We have now our simulated data.

Question 3 Simulate data with \(a=0\) and \(a=1\). Comment on the value of the coefficient of the regression of log hours on log wage and X.

As we have seen in class, Heckman (74) offers a way for us to correct the our regression in order to recover our structural parameters.

As we have seen in class, we need to understand how the error term in the hour regression correlates with the labor participation decision.

Question 4 Following what we did in class, and using the class note, derive the expression for the Heckman correction term as a function of known parameters. In other words, derive \(E( a \xi_i + \epsilon_i | lfp=1)\).

Construction of this epxression requires us to recover the parameters \(\delta/\sigma_xi,\delta_0/\sigma_xi\). We can get these by running a probit of participation on \(Z_i\).

`fit2 = glm(lfp ~ Z,simdata,family = binomial(link = "probit"))`

Question 5 Check that the regression does recover correctly the coefficients. Use them to construct the inverse Mills ratio. Use the correction you created and show that the regression with this extra term delivers the correct estimates for \(\gamma\) even in the case where \(a\neq 0\).

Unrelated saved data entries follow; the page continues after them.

Surrogate-model predictions for known or invented materials:

## monoclinic SrGaTaO5 (C2/c, monoclinic), Fe_Ta defect, at the allowed chemical potentials that minimize its formation energy
ML-r2SCAN with HSE06 band edges results
remark: further charges may be stable
E_form (EF at midgap): 1.1 eV

## tetragonal Ag2BeSnS4 (I-4, tetragonal), N_S defect, at the allowed chemical potentials that minimize its formation energy
ML-r2SCAN with HSE06 band edges results
remark: further charges may be stable
E_form (EF at midgap): 2.9 eV

## orthorhombic ZrO2 (Pca21, orthorhombic), substitutional vanadium impurity at the Zr site, at the allowed chemical potentials that minimize its formation energy
ML-r2SCAN with HSE06 band edges results
remark: further charges may be stable
E_form (EF at midgap): 1.0 eV

## monoclinic Mg3HgO4 (P21, monoclinic), Mg_Hg defect, at the allowed chemical potentials that minimize its formation energy
ML-r2SCAN+rVV10 with HSE06 band edges results
remark: further charges may be stable
E_form (EF at midgap): 0.0 eV

## tetragonal GaGe2As (I-42d, tetragonal), Te_As defect, at the allowed chemical potentials that minimize its formation energy
ML-r2SCAN with HSE06 band edges results
remark: further charges may be stable
E_form (EF at midgap): 0.7 eV

## trigonal BeRe2O8 (P-3m1, trigonal), Re_Be defect, at the allowed chemical potentials that minimize its formation energy
ML-r2SCAN with HSE06 band edges results
remark: further charges may be stable
E_form (EF at midgap): 1.8 eV

## orthorhombic BaTeS3 (Pnma, orthorhombic), P_S defect, at the allowed chemical potentials that minimize its formation energy
ML-r2SCAN with HSE06 band edges results
remark: further charges may be stable
E_form (EF at midgap): 3.6 eV

## AlInSb2 (P-4m2, No. 115), dysprosium at the indium position, in the growth that favours it most
ML-r2SCAN+rVV10 with HSE06 band edges results
remark: further charges may be stable
E_form (EF at midgap): 1.9 eV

Lastly we want to replicate the approach of Blundell, Duncan and Meghir. To justify such an appraoach we are going to include an additional endogeneity concern between the wage and the disutility of hours of worked. We want to do the following:

- add the wage residual \(u_i\) inside the expression for \(\beta_i\) (similar to the \(\xi\) term)
- simulate 2 data-sets (two different cross-sections, redraw everything). However in the second cross-section change the \(rho\) to 1.2

Our final step is then to try to recover the wage elasticty by differencing across periods usig the tax variation. To do so, we need to compute time specific Mills ratios.

Question 6 Why do we need to estimate the parameters of the selection equation separatly for each period?

Question 7 Create the heckman correction term for each observation in each period. Then cut the X into a few values (picking some threshold). Finally compute all first difference in the time dimension (including the mills ratio difference). Finally run the regression using the different group as obervations and the difference as variables. Do this allow to recover the correct \(\gamma\)?